To: American Spirit who wrote (4570)9/4/2003 6:38:57 AM
From: Raymond Duray  Read Replies (1) | Respond to of 10965
 
Some Celebrities May Just Be Too Uninformed to Comment on Politics:

drudgereport.com

BRITNEY COMES OUT SWINGING FOR BUSH
Wed Sep 03 2003 19:35:45 ET

Britney Spears came out swinging for President Bush on Wednesday during an interview with CNN's Tucker Carlson.

CARLSON: A lot of entertainers have come out against the war in Iraq. Have you?

SPEARS: Honestly, I think we should just trust our president in every decision that he makes and we should just support that, you know, and be faithful in what happens.

CARLSON: Do you trust this president?

SPEARS: Yes, I do.

CARLSON: Excellent. Do you think he's going to win again?
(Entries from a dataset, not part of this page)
# Properties predicted by machine learning for possibly hypothetical materials (not calculations)

According to ML-r²SCAN and r²SCAN+rVV10, rhombohedral CsPd<sub>2</sub>S<sub>3</sub> in R-3m has an ε<sub>s</sub> of 10.4.

According to ML-r²SCAN+U and HSE06, rhombohedral Fe<sub>3</sub>WO<sub>6</sub> in R-3 has an ε<sub>s</sub> of 27.0.

At the ML-r²SCAN+rVV10 level, the VRuS<sub>4</sub> bilayer (remark: this method failed a lab check) shows an energy per unit area required to separate the layers of 0.378 J/m².

At the ML-r²SCAN+D3 level, amorphous Ge<sub>0.09</sub>Si<sub>0.04</sub>Te<sub>0.12</sub>Se<sub>0.75</sub> (remark: a learned potential made the glass) shows a predicted E<sub>gap</sub> (excl. tail states) of 1.49 eV.

At the ML-r²SCAN level, hexagonal Sc<sub>3</sub>SeS<sub>2</sub> in P6<sub>3</sub>/mmc shows an enthalpy of formation of -2.00 eV atom⁻¹.

At the ML-r²SCAN level, monoclinic SrU<sub>2</sub>O<sub>7</sub> in C2/c shows an enthalpy of formation of -3.37 eV atom⁻¹.

At the ML-r²SCAN level, orthorhombic Sr<sub>3</sub>SnOTe<sub>4</sub> in Cmc2<sub>1</sub> shows an enthalpy of formation of -1.66 eV atom⁻¹.

At the ML model of a learned potential level, amorphous As48Ga19Te33 shows a mass density of 5.06 g/cm3.

At the ML-r²SCAN level, a (010)-oriented monoclinic ordered BaSn<sub>1.5</sub>Ge<sub>1.5</sub> surface in Cm shows a work function Φ of 3.48 eV.

According to ML-PBEsol, a (010)-oriented orthorhombic ThNbN<sub>3</sub> surface in Pmn2<sub>1</sub> has an ionisation energy of 5.23 eV.

At the ML-r²SCAN+rVV10 level, amorphous Zn<sub>0.38</sub>Sr<sub>0.35</sub>In<sub>0.24</sub>Si<sub>0.03</sub>O<sub>1.15</sub> (remark: a learned potential made the glass) shows a mass density of 5.39 g/cm3.

At the ML-r²SCAN+rVV10 level, the ThO<sub>2</sub> (111)/hexagonal Co (0001) interface, lattice match 2 (remark: this method failed a lab check) shows a work per unit area to separate the interface into two free surfaces of 1.55 J/m².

SPEARS: I don't know. I don't know that.



To: American Spirit who wrote (4570)9/4/2003 7:27:24 AM
From: Glenn Petersen  Read Replies (1) | Respond to of 10965
 
For Kerry, snide comes before and after the fall

suntimes.com

September 4, 2003

BY ROBERT NOVAK SUN-TIMES COLUMNIST

One reason why Sen. John Kerry has precipitously toppled from being putative Democratic nominee for president to a potential also-ran was demonstrated at the conclusion of his grueling interview on NBC's ''Meet the Press'' Sunday. It had nothing to do with Iraq or taxation but everything to do with his credibility and likability.

Moderator Tim Russert ended the hourlong program with the last blast from his massive research. Kerry was quoted by Vogue magazine last March as talking about George W. Bush's ''lack of knowledge,'' and adding this: ''He was two years behind me at Yale, and I knew him, and he's still the same guy.'' Implicitly, Kerry was saying the president was the same empty-headed, hard-drinking playboy he was in college. But when Russert twice asked Kerry just what he meant, he shrugged off these questions (''I believe that President Bush is a very likable fellow.'').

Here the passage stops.